Britain expunged it from most of the globe.
     It is pathetic but unsurprising how ignorant all these brave
"anti-fascists" are. Yet there is a lesson here not just for
Britain but for America, too: when a society loses its memory, it
descends inevitably into dementia. And, if la creme de la creme
of the British education system so willingly prostrates itself
before a historical balderdash, what then of its more typical
charges? If you cut off two generations of students from their
cultural inheritance, why be surprised that legions of British
Muslims sign up for the Taliban? These are young men who went to
school in Luton and West Bromwich and learned nothing of their
country of nominal citizenship other than that it's responsible
for racism, imperialism, colonialism, and all the other bad -isms
of the world. If that's all you knew of Britain, why would you
feel any allegiance to Queen and country? One of the July 7 Tube
bombers left a famous video broadcast posthumously on Arab TV,
spouting all the usual jihadist boilerplate but in a Yorkshire
accent: Ee-ooh Allahu akbar! Eaten away by Islam and welfare,
much of Britain is on a fast track to Somalia with chip shops.
     And what if you don't have Islam to turn to? The
transformation of the British people is in its pestilential way a
remarkable achievement. Raised in schools that teach them
nothing, they nevertheless pick up the gist of the matter, which
is that their society is a racket founded on various historical
injustices. The virtues Hayek admired? Ha! Strictly for suckers.
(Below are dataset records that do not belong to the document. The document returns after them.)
At the HSE level, NWZr (P31m) shows a calculated Eg of 0.00 eV.

At the LDA level, CaCu4P2 (R-3m) shows a density of electronic states g(E) within roughly 0.2 eV on either side of the Fermi level of 0.207 states/eV per atom.

According to GGA-PBEsol, In4S2TeSe3 (P1) has a ΔEf of -0.45 eV atom⁻¹.

At the GGA-PBEsol level, Ag2CoCuN2Pb4 (I4/mmm) (remark: doubtful: two programs disagree under PBEsol) shows an atomic volume of 19.5 Å³ per atom.

At the HSE level, AlAs (P4_2/mnm) shows a softest optical mode frequency at q = 0 (negative if unstable) of 34.47 1/cm.

According to AM05, Al3As2N (I-4m2) (+0.75% [110] uniaxial strain) has an atomic volume of 17.7 Å³ per atom.

According to GGA-PBEsol, CeCuGe (P63/mmc) (+0.8% biaxial strain in the (0001) plane) has an ε⊥ (normal to the (0001) plane) of -1.369 %.

According to HSE, Ge2IrRu (Pmc2_1) has a density of electronic states g(E) within roughly 0.2 eV on either side of the Fermi level of 0.176 states/eV per atom.

At the HSE12 level, As3B2Ga (P3m1) shows a calculated Eg of 0.95 eV.

At the GGA-PBEsol level, B2BaSiTe6 (P1) (using the BaB2SiSe6 cell parameters) shows a calculated direct gap Eg,dir of 0.654 eV.

According to r2SCAN-L, 4H-Ag (P6_3/mmc) (+2% (0001) biaxial strain) has a density of electronic states g(E) within roughly 0.2 eV on either side of the Fermi level of 0.278 states/eV per atom, an average Fermi velocity of 13.68 10⁵ m/s and an average of the two in-plane principal stresses (tension taken as positive) of 2.938 GPa.

According to GGA-PBEsol, HgGa4P4S (R3m) has a c13 of 43.42 GPa, a c33 of 169.1 GPa, a c44 of 38.42 GPa, a ν (Hill average) of 0.268, a longitudinal sound velocity vl (polycrystalline) of 5.244 km/s and a S-wave velocity of the polycrystalline material of 2.954 km/s.

At the HISS level, AgIrS2 (R3m) (on the lattice of KIrS2) shows a calculated Eg of 1.72 eV.

At the r²SCAN level, PSbTi2 (P6_3/mmc) (using the Zr2SbP cell parameters) shows an average nearest-neighbor distance of 2.682 Å and a mean Ti-site bond distance (CN = 3) of 2.576 Å.

According to r2SCANh, In2AlGaSe6 (P1) (at 2 GPa) has a calculated Eg of 2.04 eV.

According to r²SCAN, Ag5Pt (P-62m) has an atomic volume of 16.9 Å³ per atom.

At the optPBE-vdW level, AgF5ORb2Zr (I4mm) (using the Rb2NaZrOF5 cell parameters) shows a calculated direct gap Eg,dir of 3.256 eV.

According to r²SCAN, NbSi6V2 (C222) has a ΔEf of -0.46 eV atom⁻¹.

At the HSE level, AgF6P (Fm-3m) shows a calculated direct gap Eg,dir of 5.276 eV.

According to r2SCAN+D3(BJ)-ATM+SOC, S3Se3Sn2V (R3) has an atomic volume of 23.3 Å³ per atom.

According to LDA, Si3Se4 (Pbam) (+1.6% uniaxial strain along [010]) (remark: doubtful: it relaxed to a cell whose proportions differ from the given one's by over 8%; without LO-TO splitting) has a highest phonon wavenumber at q = 0 (without LO–TO splitting) of 381 1/cm.

According to PET-OMat-S+D3(BJ) (machine-learned potential), Al3PSb2 (P3m1) (remark: without LO-TO splitting) has a highest phonon wavenumber at q = 0 (without LO–TO splitting) of 431 1/cm.

According to mBEEF, HfCoGe2 (P4/nmm) has an atomic volume of 15.1 Å³ per atom.

Experimentally, unstrained C2CsCu (P42/mmc) has a highest zone-centre phonon of 1945 cm⁻¹ (powder, Raman). According to HISS+SOC, C2CsCu (P4/mmm) (using the RbCuC2 cell parameters) (remark: without LO-TO splitting) has a highest phonon wavenumber at q = 0 (without LO–TO splitting) of 2099 1/cm.

According to HISS, Bi4Se2S (R-3m) (at 1.5 GPa) has a density of electronic states g(E) within roughly 0.2 eV on either side of the Fermi level of 0.058 states/eV per atom.

According to MS1, VRu3B (Pm-3m) has a ΔEf of -0.04 eV atom⁻¹.

At the r²SCAN level, CdCu2S2SiTe2 (Fmm2) (at 2 gigapascals) shows a softest optical mode frequency at q = 0 (negative if unstable) of 39.81 1/cm.

According to BLYP, Nb3O12Ta3Zr2 (P1) (remark: doubtful: it includes the strain energy of another functional's geometry) has a ΔEf of -2.76 eV atom⁻¹.

At the r²SCAN level, K2LiNaSSe (Pmm2) ((100) plane strained biaxially by +1%, remaining dimensions unchanged) shows a static εr of 10.8.

Experimentally, Mg3N2 (Ia-3) has a band gap of 2.8 eV. According to LDA, anti-La2O3-type Mg3N2 has a calculated Eg of 1.80 eV.

When PtS (P42/mmc) is measured, the band gap is 1.4 eV (powder, diffuse reflectance). At the revTPSS level, cooperite (PtS) shows a calculated direct gap Eg,dir of 0.548 eV.

According to HSE06+D3(BJ), Pt3SSe5 (P3m1) (remark: doubtful: it relaxed to a cell whose proportions differ from the given one's by over 8%) has an atomic volume of 18.7 Å³ per atom.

DFT results

Task: estimate the r²SCAN result for L12 YAl3 in Pm-3m.
Answer: density of states within about 0.4 eV of the Fermi level 0.293 states/eV per atom

Q: What does PW91 give for orthorhombic TaIrSi in #62?
A: The density of states within about 0.4 eV of the Fermi level is 0.320 states/eV per atom.

Task: estimate the GGA-PBE result for tetragonal TiNiSi₂ in #123.
Answer: density of states within about 0.4 eV of the Fermi level 0.537 states/eV per atom

Task: estimate the DFT-LDA result for monoclinic Ta₂Se₃S₂ in #12.
Answer: density of states within about 0.4 eV of the Fermi level 0.317 states/eV per atom

Task: estimate the r²SCAN result for monoclinic PdNiGeSi in #4.
Answer: density of states within about 0.4 eV of the Fermi level 0.321 states/eV per atom

Task: estimate the r²SCAN result for the neutral Ti vacancy in tetragonal ZrTi₂N₃ in #139 (30 atoms per supercell).
Answer: density of states within about 0.4 eV of the Fermi level 0.274 states/eV per atom

Task: estimate the r2SCAN+SOC result for neutral F in an interstitial position in tetragonal ThAgPO in #129 (32 atoms per supercell).
Answer: density of states within about 0.4 eV of the Fermi level 0.222 states/eV per atom

Task: estimate the GGA-PBE result for trigonal IrAl in #156 (with -3% equibiaxial strain applied parallel to (0001)).
Answer: density of states within about 0.4 eV of the Fermi level 0.543 states/eV per atom

Task: estimate the GGA-PBE result for tetragonal Sc₂PBr₃ in #123.
Answer: density of states within about 0.4 eV of the Fermi level 0.327 states/eV per atom

Task: estimate the AM05 result for hexagonal MoSi in #187.
Answer: density of states within about 0.4 eV of the Fermi level 0.420 states/eV per atom

Q: What does DFT-LDA give for cubic Fe₃GaN in #221 (remark: doubtful)?
A: The density of states within about 0.4 eV of the Fermi level is 1.250 states/eV per atom.

Task: estimate the AM05 result for orthorhombic MgCuZn in #74.
Answer: density of states within about 0.4 eV of the Fermi level 0.243 states/eV per atom

Task: estimate the r²SCAN result for Ba3TaTi2O9 in P-3m1.
Answer: density of states within about 0.4 eV of the Fermi level 0.210 states/eV per atom

Task: estimate the DFT-LDA result for Sn substituting for Ga in Mo2GaC MAX phase in P63/mmc (under +1.2% of biaxial strain in the (0001) plane (on the ordered crystal's own axes), 25% Sn).
Answer: density of states within about 0.4 eV of the Fermi level 0.587 states/eV per atom

Task: estimate the PBE+D3(BJ) result for the neutral Si vacancy (site 1 of 6) in monoclinic Si₂CGe in #8 (36 atoms per supercell).
Answer: density of states within about 0.4 eV of the Fermi level 0.143 states/eV per atom

Q: What does SCAN give for a neutral Li-on-In antisite in cubic LiIn in #221 (32 atoms per supercell)?
A: The density of states within about 0.4 eV of the Fermi level is 0.298 states/eV per atom.

Q: What does r²SCAN give for the neutral Si vacancy in tetragonal LiRh₂Si₂ in #127 (30 atoms per supercell)?
A: The density of states within about 0.4 eV of the Fermi level is 0.240 states/eV per atom.

Task: estimate the GGA-PBE result for a Sb-on-S substitution in a sheet of Nb₂CS₂ (doped with 25% antimony).
Answer: density of states within about 0.4 eV of the Fermi level 0.324 states/eV per atom

Q: What does GGA-PBEsol give for the neutral Al vacancy in Heusler TiAlRu₂ in #225 (32 atoms per supercell) (remark: doubtful)?
A: The density of states within about 0.4 eV of the Fermi level is 0.830 states/eV per atom.

Q: What does r²SCAN give for rhombohedral CuZn₂GaSe₄ in #160 (ε_biaxial = +1%, strain plane (0001) in the ordered-cell basis)?
A: The density of states within about 0.4 eV of the Fermi level is 0.215 states/eV per atom.

Q: What does GGA-PBEsol give for a neutral Mn-on-Si antisite in cubic Mn₂FeSi in #225 (32 atoms per supercell) (remark: not the ground state; doubtful)?
A: The density of states within about 0.4 eV of the Fermi level is 0.987 states/eV per atom, the spin polarisation near the Fermi level is 11.45 %, the net spin moment of the cell is 16.69 μB and the largest spin moment on one atom is 2.067 μB.

Task: estimate the r2SCAN+rVV10 result for trigonal MoSiC₂ in #156.
Answer: density of states within about 0.4 eV of the Fermi level 0.391 states/eV per atom

Q: What does PBE+D3(BJ) give for monoclinic ordered Hf₀.₅Ti₀.₅SSe in #6?
A: The density of states within about 0.4 eV of the Fermi level is 0.195 states/eV per atom.

Q: What does rev-vdW-DF2 give for monoclinic NbSe₂ in #8 (remark: doubtful)?
A: The density of states within about 0.4 eV of the Fermi level is 0.729 states/eV per atom.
Computed values

Task: estimate the r2SCAN result for Sc3Ni2 (space group R-3, #148).
Answer: magnetic moment 0.00 μB per atom

Q: What does PBEsol give for Ac3Bi2Te (space group Immm)?
A: The volume is 38.2 Å³ per atom.

Q: What does Boltzmann equation in the hybrid HSE06 give for NiTiWO6 (space group P4_2nm, #102) (temperature: 300, grain: 50)?
A: The mean width of the phonons, as a share of their frequency, at 300 K by the Boltzmann equation in HSE06 is 2.80 % and the share of the lattice thermal conductivity that is tunnelling between modes at 300 K by the Boltzmann equation in HSE06 is 11.09 %.

Task: estimate the the Boltzmann equation for a metal (on r²SCAN's electron-phonon coupling, with PBEsol's spin-orbit correction) result for Pd2PtAg (space group Cmmm).
Answer: mean free path of electrons at 300 K in r2SCAN, with any correction for spin-orbit coupling 8.2 nm, phonon-limited resistivity at 300 K in r2SCAN, with any correction for spin-orbit coupling 11.92 μΩ cm, resistivity at 300 K of a square wire 8 nm wide in r2SCAN, with any correction for spin-orbit coupling 14.5 μΩ cm, Drude lifetime of the electrons at 300 K in r2SCAN, with any correction for spin-orbit coupling 13.1 fs, ratio of the highest to the lowest resistivity by direction 1.49 and phonon-limited resistivity at 300 K along the best direction 9.63 μΩ cm

Q: What does Meep, on r²SCAN give for Sr2NiSi (space group Pmmn, #59)?
A: The wire-grid extinction ratio at 365 nm is 20.9 dB and the wire-grid transmittance at 365 nm is 66 %.

Task: estimate the r2SCAN result for the (111) surface of BaPdGa (space group P213).
Answer: surface energy 0.76 J/m²

Task: estimate the r2SCAN result for SrZn2Sn2 (space group P21/m).
Answer: ratio of the second-greatest to the greatest of the three principal plasma energies 0.97, share of sunlight that a flat surface absorbs 42 %, transmittance of daylight through a film 10 nm thick 16 %, plasmonic quality −ε1/ε2 at 800 nm 0.00, reflectance at 800 nm 50 % and contrast of the reflectance between polarisations at 800 nm 11 points

When BaSiO3 (P212121) is measured, the density is 4.399 g/cm³ (orthorhombic, 298 K).
Q: What does r2SCAN give for orthorhombic barium metasilicate?
A: The density is 4.41 g/cm³, the energy above competing phases is 15 meV/atom and the cohesive energy is 6.27 eV/atom.

Task: estimate the r²SCAN+rVV10 result for the Sn2SeS(001) surface (space group P2_1/m, #11).
Answer: surface energy 0.26 J/m²

Task: estimate the r²SCAN, for the best-conducting or the mean polarisation result for Ti3TaAl2C2 (space group P3m1, #156) (remark: above a zero of ε1 at 0.80 eV that is too damped to count).
Answer: energy of the lowest plasmon for the best-conducting or the mean polarisation 17.34 eV

Q: What does r2SCAN give for the Mn4FeAl5(001) surface (space group P4/mmm, #123)?
A: The surface energy is 2.11 J/m².

Task: estimate the r²SCANh result for monoclinic monocalcium gallate.
Answer: magnetic moment 0.00 μB per atom

Task: estimate the r2SCAN result for Zr4Ni2N (space group Fd-3m).
Answer: formation energy -0.84 eV per atom

As measured, Nd2O3 (P-3m1) has a band gap of 4.6 eV.
Task: estimate the HSE06 result for Nd2O3 (neodymia) (space group R-3c, #167) (remark: 4f levels left out).
Answer: calculated band gap 5.27 eV

Task: estimate the HSE06 result for TiV2O4 (space group Imma) (temperature: 300, grain: 50) (remark: without scattering by spins).
Answer: lattice thermal conductivity in its best direction at 300 K by the Boltzmann equation in HSE06 20.65 W/(m K), mean lattice thermal conductivity with one isotope of each element at 300 K by the Boltzmann equation in HSE06 13.05 W/(m K), lattice thermal conductivity along a at 300 K by the Boltzmann equation in HSE06 8.40 W/(m K), lattice thermal conductivity along b at 300 K by the Boltzmann equation in HSE06 20.65 W/(m K) and lattice thermal conductivity along c at 300 K by the Boltzmann equation in HSE06 9.95 W/(m K)

Q: What does Boltzmann equation in the hybrid HSE06 give for Cd4OS3 (space group P-43m, #215)?
A: The share of the lattice thermal conductivity that is tunnelling between modes at 300 K by the Boltzmann equation in HSE06 is 1.69 %, the ratio of the best direction's lattice thermal conductivity to the worst's at 300 K by the Boltzmann equation in HSE06 is 1.00, the lattice thermal conductivity in its worst direction at 300 K by the Boltzmann equation in HSE06 is 8.02 W/(m K), the mean width of the phonons, as a share of their frequency, at 300 K by the Boltzmann equation in HSE06 is 1.08 %, the mean lattice thermal conductivity at 300 K by the Boltzmann equation in HSE06 is 8.02 W/(m K) and the mean lattice thermal conductivity in HSE06 at 300 K in grains of 20 nm is 2.25 W/(m K).

Q: What does r²SCAN+rVV10 give for Pd3Ge4 (space group R-3m)?
A: The ratio of the second-greatest to the greatest of the three principal plasma energies is 1, the share of sunlight that a flat surface absorbs is 32 %, the transmittance of daylight through a film 10 nm thick is 25 %, the plasmonic quality −ε1/ε2 at 633 nm is 0.42, the reflectance at 633 nm is 59 % and the contrast of the reflectance between polarisations at 633 nm is 18 points.

Q: What does r2SCAN give for Ti3WC4 (space group R-3m, #166)?
A: The density is 7.67 g/cm³, the energy above competing phases is 57 meV/atom, the cohesive energy is 7.31 eV/atom and the states at Fermi level is 0.23 per eV per atom.

Q: What does r²SCAN+rVV10 give for the InSn2S4(10-1) surface (space group C2/m, #12)?
A: The work function is 5.27 eV.

Task: estimate the r2SCAN result for the NbCoAs(112) surface (space group Pnma, #62).
Answer: work function 4.36 eV

Task: estimate the isotropic Eliashberg theory in r²SCAN result for Zr2InC MAX phase.
Answer: superconducting temperature by isotropic Eliashberg theory 0.0 K

Task: estimate the HSE06 with spin-orbit coupling, on the junction's k-mesh result for inverse spinel Zn2SnO4 (space group Imma) (plane: (1 0 0), donors: 5, acceptors: 5, bias: 0.3, permittivity: 2.8).
Answer: calculated band gap of the junction's crystal, with spin-orbit coupling 2.82 eV

Q: What does r2SCAN give for LaGa2H2 (space group P-3m1, #164)?
A: The density is 6.40 g/cm³, the energy above competing phases is -14 meV/atom, the cohesive energy is 3.43 eV/atom and the states at Fermi level is 0.16 per eV per atom.

Task: estimate the HSE06 result for Ca3Al2O6 (C3A) (space group R3, #146).
Answer: calculated band gap 5.14 eV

     "We don't need no education," as Pink Floyd sang. When a
broke British government attempted to increase the cost of
university education, "students" rampaged through Parliament
Square, set fire to the statue of Lord Palmerston and urinated on
that of Winston Churchill. The signature photograph of the riot
showed a "student" swinging from the Union Flag on the Cenotaph,
the memorial to Britain's 700,000 dead from the Great War. Who
was this tribune of the masses? Step forward, Charlie Gilmour,
stepson of Pink Floyd guitarist David Gilmour, a geriatric rocker
worth $150 million or thereabouts. When he went up to Cambridge
University, Charlie's parents had two suits made for him by a
Savile Row tailor so he could swank about the groves of academe
in bespoke elegance. Yet young Mr. Gilmour still thinks the
government should fund his education. "Hey, teacher, leave us
kids a loan," as his dad's rock group almost sang.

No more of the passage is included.